Latest national poll median date: October 20
Projections reflect recent polling graciously made publicly available by pollsters and media organizations. I am not a pollster, and derive no income from this blog.

Thursday, August 29, 2019

Projection Update: Angus Reid's 8/21-26 Poll and EKOS' 8/25-28 ON Poll

The following polls have been added to the model:
Angus Reid's 8/21-26 national poll (current weight among national polls: 24%)
Update: EKOS' 8/25-28 ON poll (current weight among ON polls: 4%)
For a full list of included polls, see previous Projection posts.

The Angus Reid poll is good news for the Tories in the Atlantic and ON, where they're marginally ahead. And it's excellent for the Liberals in QC.

Update: The EKOS poll is similar to the ON portion of EKOS' recent national release. In the past, I have been reluctant to include regional portions of a national poll released without national numbers by EKOS. This time is a bit different though: we do have a recent national poll by EKOS, which means that the weight on these numbers would be low (as you can see above - and it's effectively even lower if you consider that the weight on the previous EKOS numbers goes down). So this is effectively somewhat like a national poll with an ON oversample, similar to polls by Campaign Research.

Projection as of the latest national poll* (midpoint: August 23.5)
LIB - 155.0 156.5 (33.9 34.1%)
CON - 146.1 145.0 (36.3 36.2%)
NDP - 20.2 19.7 (12.9 12.7%)
BQ - 12.1 12.0 (4.3%)
GRN - 3.7 (9.4%)
IND - 0.5

PPC - 0.5
If you're new to my 2019 projections, view key interpretive information here.
*For now, the EKOS ON poll is treated as if it also has a midpoint date of August 23.5.
(Very minor changes outside ON because I fixed a data entry error for auxiliary information about the Angus Reid poll.)

With the Angus Reid poll, despite the good national headline figures for the Tories, it's the Liberals that gained about an expected seat from the Bloc. Why?
- The weighting formula now puts some negative weight on the July Angus Reid poll to reduce the pollster house effect. That poll (like many previous Angus Reid polls) was terrible for the Liberals.
- This poll undersampled ON, so the CONs' good ON number didn't help them as much as one might expect.
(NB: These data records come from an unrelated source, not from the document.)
Surrogate-model predictions

Task: estimate the estimated HSE06 result for the W-C pair (W_Hf–C_Hf) in monoclinic hafnia.
Answer: association energy (neutral defects, positive = bound) 0.55 eV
Estimates for ideal, clean interfaces

1. Cmcm HfTe5(010)/Fm-3m Rh(100): ML-estimated r2SCAN+rVV10 work of separation 1.85 J/m²
2. P-421c Pd4S(100)/Fm-3m K2S(110): ML-estimated r2SCAN+rVV10 (remark: this method failed a lab check: work of separation) work of separation 1.27 J/m²
3. W(110) in contact with TaSi2(0001): ML-estimated r2SCAN+rVV10 (remark: this method has passed no lab check, and failed one on pairs that react) work of separation 5.1 J/m²
4. P-4m2 InGaAs2(001) [zincblende (100)] on F-43m AlAs(100): ML-estimated r2SCAN+rVV10 work of separation 1.74 J/m²
5. Pm-3n Cr3Si(111)/P-3m1 TiTe2(0001): ML-estimated r2SCAN+rVV10 work of separation 2.12 J/m²
6. Pm-3m PdCu3(110)/Cmcm KCuO2(110): ML-estimated r2SCAN+rVV10 (remark: this method failed a lab check: work of separation) work of separation 1.31 J/m²
7. P63/mmc Er(10-11)/P63/mmc Hf(0001): ML-estimated r2SCAN+rVV10 work of separation 2.9 J/m²
8. Pmmn RuB2(001)/P6/mmm YCu5(10-10): ML-estimated r2SCAN+rVV10 work of separation 3.39 J/m²
9. I4/mcm Fe2B(001)/I4/mcm Co2B(211): ML-estimated r2SCAN+rVV10 work of separation 4.71 J/m²
10. I4/mmm NbPd3(112)/P63/mmc Al5C3N(0001): ML-estimated r2SCAN+rVV10 (remark: this method failed a lab check: work of separation) work of separation 1.98 J/m²
11. Fm-3m Au(100)/I4/mmm In(001): ML-estimated r2SCAN+rVV10 work of separation 2.12 J/m²
12. Cmcm SrSn(001)/P-6m2 NbN(10-10): ML-estimated r2SCAN+rVV10 work of separation 1.23 J/m²
13. P4/nmm CuMnAs(100)/Pm-3n Nb3Au(100): ML-estimated r2SCAN+rVV10 work of separation 3.04 J/m²
14. Fm-3m PtIn2(110)/Pa-3 PdSb2(110): ML-estimated r2SCAN+rVV10 work of separation 1.78 J/m²
15. P42/mnm SnO2(110)/Pbcn AlTaO4(010): ML-estimated r2SCAN+rVV10 work of separation 1.11 J/m²
16. Pbcn MgTe2O5(010) on P63/mmc InSe(0001): ML-estimated r2SCAN+rVV10 work of separation 0.24 J/m²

Estimated by a model fitted to DFT

CsF(100) covered by Ta<sub>2</sub>Se(001)
functional: ML-r²SCAN+rVV10
remark: this method failed a lab check: work of separation
W<sub>sep</sub>: 0.27 J m-2

Y(0001) on Mo2N(101) (anti-anatase structure)
functional: ML-r²SCAN+rVV10
remark: this method has passed no lab check, and failed one on pairs that react
W<sub>sep</sub>: 3.96 J m-2

PrCd(110) covered by ScB<sub>12</sub>(100)
functional: ML-r²SCAN+rVV10
W<sub>sep</sub>: 2.8 J m-2

rhombohedral GeTe(11-20) covered by ZrB<sub>12</sub>(110)
functional: ML-r²SCAN+rVV10
remark: this method failed a lab check: work of separation
W<sub>sep</sub>: 1.58 J m-2

NdGa<sub>2</sub>(10-12) covered by Cr<sub>3</sub>Si(110)
functional: ML-r²SCAN+rVV10
W<sub>sep</sub>: 3.68 J m-2

Fm-3m TbN(100) on R-3 BaSnF6(01-12)
functional: ML-r²SCAN+rVV10
W<sub>sep</sub>: 0.99 J m-2

RbSmS<sub>2</sub>(0001) covered by Zr<sub>2</sub>InN(0001)
functional: ML-r²SCAN+rVV10
remark: this method failed a lab check: work of separation
W<sub>sep</sub>: 0.41 J m-2

BP(110) covered by CuAu(110)
functional: ML-r²SCAN+rVV10
remark: this method failed a lab check: work of separation
W<sub>sep</sub>: 2.14 J m-2

AlF<sub>3</sub>(10-11) covered by MoSe<sub>2</sub>(0001)
functional: ML-r²SCAN+rVV10
W<sub>sep</sub>: 0.19 J m-2

Fd-3m YPt2(111) on Fm-3m Al(111)
functional: ML-r²SCAN+rVV10
W<sub>sep</sub>: 3.91 J m-2

Ta(110)/BaSO<sub>4</sub>(100) (baryte type) interface
functional: ML-r²SCAN+rVV10
remark: this method failed a lab check: a work of adhesion's change between two substrates
W<sub>sep</sub>: 0.81 J m-2

ZrGe<sub>2</sub>(001) covered by SrNb<sub>4</sub>O<sub>6</sub>(001)
functional: ML-r²SCAN+rVV10
W<sub>sep</sub>: 1.16 J m-2

Ta<sub>5</sub>Si<sub>3</sub>(211) covered by Hf<sub>3</sub>AlN(001)
functional: ML-r²SCAN+rVV10
W<sub>sep</sub>: 3.49 J m-2

Cmcm Pd3S(111) on Cmc21 WP2(021)
functional: ML-r²SCAN+rVV10
W<sub>sep</sub>: 2.98 J m-2

BAs(100) covered by bcc W(100)
functional: ML-r²SCAN+rVV10
remark: this method failed a lab check: work of separation
W<sub>sep</sub>: 4.34 J m-2

MoSi<sub>2</sub>(110) covered by V<sub>3</sub>B<sub>2</sub>(110)
functional: ML-r²SCAN+rVV10
W<sub>sep</sub>: 4.76 J m-2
Surrogate-model predictions

* cubic YP(100)/cubic BaSnO3(110) interface: surrogate r²SCAN+rVV10 (remark: this method failed a lab check: work of separation) separation work 1.38 J m-2
* Pm-3m HoHg(111) on Fm-3m LaN(100): surrogate r²SCAN+rVV10 (remark: this method failed a lab check: work of separation) separation work 1.63 J m-2
* Fm-3m PtIn2(111) on Pnma Sb2S3(100): surrogate r²SCAN+rVV10 (remark: this method failed a lab check: work of separation) separation work 0.46 J m-2
* trigonal Ge2As2Te5(0001)/cubic Cs2PtCl6(111) interface: surrogate r²SCAN+rVV10 separation work 0.24 J m-2
* cubic Ti2C(100)/cubic PbS(100) interface: surrogate r²SCAN+rVV10 (remark: this method failed a lab check: work of separation) separation work 2.61 J m-2
* hexagonal Be(10-11)/monoclinic NbTe2(10-1) interface: surrogate r²SCAN+rVV10 separation work 0.8 J m-2
* Al(001)/Al-terminated Ti3AlC2(0001) interface: surrogate r²SCAN+rVV10 (remark: this method has passed no lab check, and failed one on pairs that react) ideal work of separation (W_sep) 2.26 J m-2
* tetragonal Sn(101)/orthorhombic MgTe2O5(110) interface: surrogate r²SCAN+rVV10 (remark: this method failed a lab check: work of separation) separation work 0.49 J m-2
* Y(0001)/NbN(110) interface: surrogate r²SCAN+rVV10 (remark: this method has passed no lab check, and failed one on pairs that react) ideal work of separation (W_sep) 3.86 J m-2
* cubic AuZn(100)/hexagonal PtSb(10-10) interface: surrogate r²SCAN+rVV10 separation work 1.69 J m-2
* Fm-3m Pt(110) on P-421c Pd4S(100): surrogate r²SCAN+rVV10 separation work 3.6 J m-2
* W5Si3-type V5Si3(110)/cubic MgAu(111) interface: surrogate r²SCAN+rVV10 separation work 2.72 J m-2
* Al(001) on SiC(10−10) (4H structure): surrogate r²SCAN+rVV10 (remark: this method failed its lab check) ideal work of separation (W_sep) 2.95 J m-2
* orthorhombic K2PtS2(001)/orthorhombic Sb2Se3(101) interface: surrogate r²SCAN+rVV10 separation work 0.26 J m-2
* monoclinic NbAs2(20-1)/orthorhombic CaH2(100) interface: surrogate r²SCAN+rVV10 (remark: this method failed a lab check: work of separation) separation work 1.51 J m-2
* bct In(001)/B35 CoSn(10-10) interface: surrogate r²SCAN+rVV10 separation work 2.05 J m-2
Surrogate-model predictions

ML-predicted HSE06 run on monoclinic HfO2, nearest-neighbour configuration of an empty O lattice site and an extra Be atom between lattice sites finished: binding energy (attraction positive) for v_O(+2) + Be_i(+2) → v_O–Be_i(+4) = -0.74 eV
estimated HSE06 run on hafnon, HfSiO4, Ge in place of one Si atom paired with a Mg atom occupying a Hf site (remark: shallow levels aren't counted) finished: -2/-4 charge-state transition energy above the VBM = 6.55 eV
ML-predicted r2SCAN run on Hf0.5Zr0.5O2 in hafnia's polar orthorhombic form, with Hf and Zr in alternate (001) planes, 0 state of the interstitial Mn atom finished: migration enthalpy = 1.66 eV
estimated HSE06 run on 4H-SiC, P at a site normally held by Si immediately neighbouring one Cl atom in an interstitial position (remark: shallow levels aren't counted) finished: depth of the +2/0 level below the CBM = 1.24 eV
surrogate HSE06 run on alpha-SnO (space group P4/nmm), one F atom in place of a host O atom and one P atom in place of a host Sn atom side by side finished: E_B (neutral) = 0.74 eV
surrogate HSE06 run on rutile TiO2, Cr_i interstitial beside B substituting for Ti finished: complex binding energy, B_Ti(-1) + Cr_i(0) → B_Ti–Cr_i(-1) = 0.75 eV
estimated HSE06 run on quartz (SiO2) (space group P3221), Be_Si-Na_i pair finished: binding energy for Be_Si(0) + Na_i(+1) → Be_Si–Na_i(+1) = 0.67 eV
estimated HSE06 run on zinc-blende GaSb, Mn on Ga's site next to interstitial H finished: binding energy of the neutral pair = 1.19 eV
ML-estimated HSE06 run on zinc-blende GaP, Ti_Ga-Li_i pair finished: charge-conserving binding energy for Ti_Ga(0) + Li_i(+1) → Ti_Ga–Li_i(+1) = 0.13 eV
surrogate HSE06 run on hexagonal La2O3, complex of an Al atom occupying a La site and an extra, interstitial Na atom (remark: shallow levels aren't counted) finished: E(+1/0) − E_VBM = 4.78 eV
estimated r2SCAN run on cuprite Cu2O, Ga(i)^+1 finished: rate-limiting migration barrier = 0.58 eV
surrogate HSE06 run on zinc-blende AlAs, Cl on the As sublattice paired with F on the As sublattice at nearest-neighbour distance finished: binding energy (positive if they attract) (Cl_As(+2) + F_As(+2) → Cl_As–F_As(+4)) = -0.84 eV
Estimates for ideal, clean interfaces

1. cubic Ag (111)/tetragonal ZnF₂ (110): ML-predicted r²SCAN+rVV10 (remark: this method failed a lab check: work of separation) work of separation 0.59 J/m²
2. cubic Nb (110)/cubic Ti₃InN (100): ML-predicted r²SCAN+rVV10 work of separation 3.81 J/m²
3. Pm-3m NdCd(110) on P63mc ZnO(11-20): ML-predicted r²SCAN+rVV10 (remark: this method failed a lab check: work of separation) work of separation 2.22 J/m²
4. orthorhombic BaPd (010)/cubic KHgF₃ (110): ML-predicted r²SCAN+rVV10 (remark: this method failed a lab check: work of separation) work of separation 3.03 J/m²
5. hexagonal Sr (101̄0)/tetragonal Mo₂N (001): ML-predicted r²SCAN+rVV10 work of separation 1.72 J/m²
6. orthorhombic LaRh (010)/cubic Fe₃O₄ (100): ML-predicted r²SCAN+rVV10 work of separation 2.12 J/m²
7. hexagonal NbAu₂ (112̄0)/tetragonal Mo₂N (100): ML-predicted r²SCAN+rVV10 work of separation 3.66 J/m²
8. cubic CuAu₃ (110)/monoclinic LaTaO₄ (100): ML-predicted r²SCAN+rVV10 (remark: this method failed a lab check: work of separation) work of separation 1.08 J/m²
9. orthorhombic ScSi (111)/orthorhombic Y₃GaO₆ (110): ML-predicted r²SCAN+rVV10 (remark: this method failed a lab check: work of separation) work of separation 1.12 J/m²
10. cubic VRh₃ (111)/orthorhombic Sr₂Si (100): ML-predicted r²SCAN+rVV10 (remark: this method failed a lab check: work of separation) work of separation 1.46 J/m²
11. Pm-3m FeNi3(111) on F-43m BN(100): ML-predicted r²SCAN+rVV10 (remark: this method failed a lab check: work of separation) work of separation 2.8 J/m²
12. cubic TiIr₃ (110)/cubic HfMo₂ (110): ML-predicted r²SCAN+rVV10 work of separation 6.47 J/m²
13. Pm-3n Mo3Si(100) on P4/mbm Nb3Si2(100): ML-predicted r²SCAN+rVV10 work of separation 4.66 J/m²
14. P63/mmc Tc(10-11) on P-4m2 AlGaAs2(100) [zincblende (110)]: ML-predicted r²SCAN+rVV10 (remark: this method failed a lab check: work of separation) work of separation 2.96 J/m²
15. AgMg (110) on Y-terminated aluminium diboride-structured YB₂ (0001): ML-predicted r²SCAN+rVV10 (remark: this method has passed no lab check, and failed one on pairs that react) work of separation 1.91 J/m²
16. tetragonal TiSb₂ (101)/cubic ZrRu (100): ML-predicted r²SCAN+rVV10 work of separation 3.51 J/m²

Approximate values: calculated results with some random noise added.

The binding energy (positive if they attract) (C_O(-2) + v_O(+2) → C_O–v_O(0)) for C on O's site next to a vacancy of O in monoclinic HfO2 (P21/c), according to approximate r2SCAN meta-GGA, is about 1.8 eV.
Here the electron barrier from the first layer into the second for GaAs0.875Sb0.125/In0.5Al0.5As on InP(001) is given by approximate HSE06 + SOC as 0.21 eV.
The binding energy (positive if they attract) (Fermi level at the valence band's top) obtained with approximate HSE06 hybrid DFT for the C–Li complex (C(Ge)–Li(i)) in diamond-cubic Ge is -0.52 eV.
For the segregation energy (from the interior of Si) for the Si-on-Si0.75Ge0.25(001) heterojunction with S incorporated on an interfacial Ge or Si lattice site (1.66×10¹⁴ per cm²) (remark: the alloy is an ordered stand-in), the approximate r2SCAN meta-GGA value is about -0.04 eV.
Using approximate r2SCAN meta-GGA, we find that the binding energy (positive if they attract) (F_S(0) + v_Mo(-2) → F_S–v_Mo(-2)) for the F–vacancy complex (F(S)–v(Mo)) in 2H-MoS2 (P63/mmc, #194) is 1.9 eV.
The approximate HSE06 hybrid DFT transition level below conduction band (+1/0) for a Ca dopant on a Ga site (Ca(Ga)) in β-Ga2O3 (C2/m, #12) is about 3.94 eV.
The approximate r2SCAN meta-GGA functional places the migration barrier (in all three dimensions) for Na migration by the interstitial mechanism in ZnS (F-43m, zinc-blende, charge +1) at 0.99 eV.

In place of calculations or measurements, all entries below give a machine-learned model's estimate of what the named method would yield. Some random noise has been added.

Method: ML-estimated HSE06 hybrid DFT; property: attachment energy (one extra neutral interstitial joining a neutral cluster, positive if bound); structure: one O atom in an interstitial position added to the vacancy-centred MgV cluster in α-germanium; value: 2.0 eV.
If ML-estimated HSE06 hybrid DFT is used for a Sc–Cr defect pair (Sc_i–Cr_i) in zincblende SiGe (chemically ordered alloy), the resulting Eb for neutral pair from neutral constituents (energy cost of separating the pair) is 1.1 eV.
Modelling a Co atom occupying a Si lattice site paired with the Au interstitial in zinc-blende SiGe (long-range-ordered alloy) with ML-estimated HSE06 hybrid DFT, one finds that the complex binding energy for neutral pair from neutral constituents (> 0 is attractive) is 2.4 eV.
The interstitial binding energy (relative to the existing neutral cluster and a distant neutral interstitial, positive if bound) that ML-estimated HSE06 hybrid DFT assigns to Ge containing an extra Ag atom between lattice sites attached to a cluster of four Te substituted next to a vacancy is 1.2 eV.
Entry for the complex formed by Mg on a lattice site and Co on a lattice site (Mg(Si)–Co(Si)) in elemental silicon-I: ML-estimated HSE06 hybrid DFT binding energy (positive if they attract) (between neutral defects) = 1.0 eV.

Estimated by a model fitted to DFT

When a Ba$_{3}$W$_{2}$O$_{9}$(01$\bar{1}$2)/TiNiSn(110) junction is calculated with estimated r²SCAN+rVV10, the work of interfacial separation is 1.23 J/m^2.
We ran estimated r²SCAN+rVV10 on an YH$_{2}$(111)/AgScO$_{2}$(01$\bar{1}$2) junction (remark: this method failed a lab check: work of separation) and found that its work of interfacial separation is 1.36 J/m^2.
When a NiGe(101)/FeCo(110) junction is calculated with estimated r²SCAN+rVV10, the work of interfacial separation is 3.68 J/m^2.
We ran estimated r²SCAN+rVV10 on Im-3m Li(100) on P42/mmc PtS(101) (remark: this method failed a lab check: work of separation) and found that its work of interfacial separation is 2.74 J/m^2.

These calculated values have been blurred a little, so none is exact.

If approximate r2SCAN is used for Cuᵢ migration in monoclinic HfO₂ (q = +1), the resulting 3D migration energy Em (upper bound) is 2.2 eV.
At the approximate r2SCAN level, the 3D migration energy Em (upper bound) for Mo migration by the interstitial mechanism in InGaAs2 (P-4m2, ordered zinc-blende, charge +2, unpaired electrons: 2) (remark: The search reached its limit of time before it had tried every likely hop, so a lower path is likelier than usual; If the spin changes on the way, to 4 unpaired electrons, the barrier in r2SCAN could be as low as 0.62 eV; If the spin changes on the way, to 4 unpaired electrons, the barrier in HSE06 could be as low as 0.62 eV) is 1.3 eV.
Note on Ca migration by the interstitial mechanism in InGaZnO4 (P2/m, ordered crystalline, charge +2): 3D migration energy Em (upper bound) with approximate r2SCAN is 2.13 eV.
Method: approximate r2SCAN; property: 3D migration energy Em (upper bound); structure: Naᵢ migration in monoclinic HfO₂ (q = +1); value: 2.74 eV.
The upper-bound migration barrier for 2D percolation within the (0 0 1) plane obtained with approximate r2SCAN for Hᵢ migration in θ-Al₂O₃ (q = -1) is about 2.04 eV.
Based on approximate r2SCAN, the 3D migration energy Em (upper bound) for Cᵢ migration in rutile GeO₂ (q = +4) is estimated at about 2.41 eV.
The 3D migration energy Em (upper bound) for Clᵢ migration in anatase TiO₂ (q = -1), according to approximate r2SCAN, is 0.51 eV.
The table lists the approximate r2SCAN 3D migration energy Em (upper bound) for Oᵢ migration in β-Si₃N₄ (q = 0) as about 2.1 eV.
The approximate r2SCAN 3D migration energy Em (upper bound) for Ta migration by the interstitial mechanism in InGaAs2 (P-4m2, ordered zinc-blende, charge +2, unpaired electrons: 1) (remark: The search reached its limit of time before it had tried every likely hop, so a lower path is likelier than usual) is 1.3 eV.
The approximate r2SCAN result for the 3D migration energy Em (upper bound) of vacancy-assisted diffusion of substitutional La on Ga sites in wurtzite GaN (q = -3) is about 3.33 eV.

By contrast, the QC sample, which was in proportion with the national sample size, really helped the LIBs.
- Additional Tory vote gains in SK/MB aren't very useful in terms of seats.

Update: With the EKOS poll, unsurprisingly, the LIBs gain at the expense of the CONs and NDP in ON.

Seats whose projected lead changes relative to the last projection:
- CONs gain Charlottetown from LIBs.
- LIBs gain Rimouski-Neigette--Témiscouata--Les Basques from the NDP.
- LIBs take Salaberry--Suroît, Laurier--Sainte-Marie and Laurentides--Labelle from the BQ.
- CONs regain Cambridge and Vaughan--Woodbridge from the LIBs. (This no longer happens after the EKOS poll.)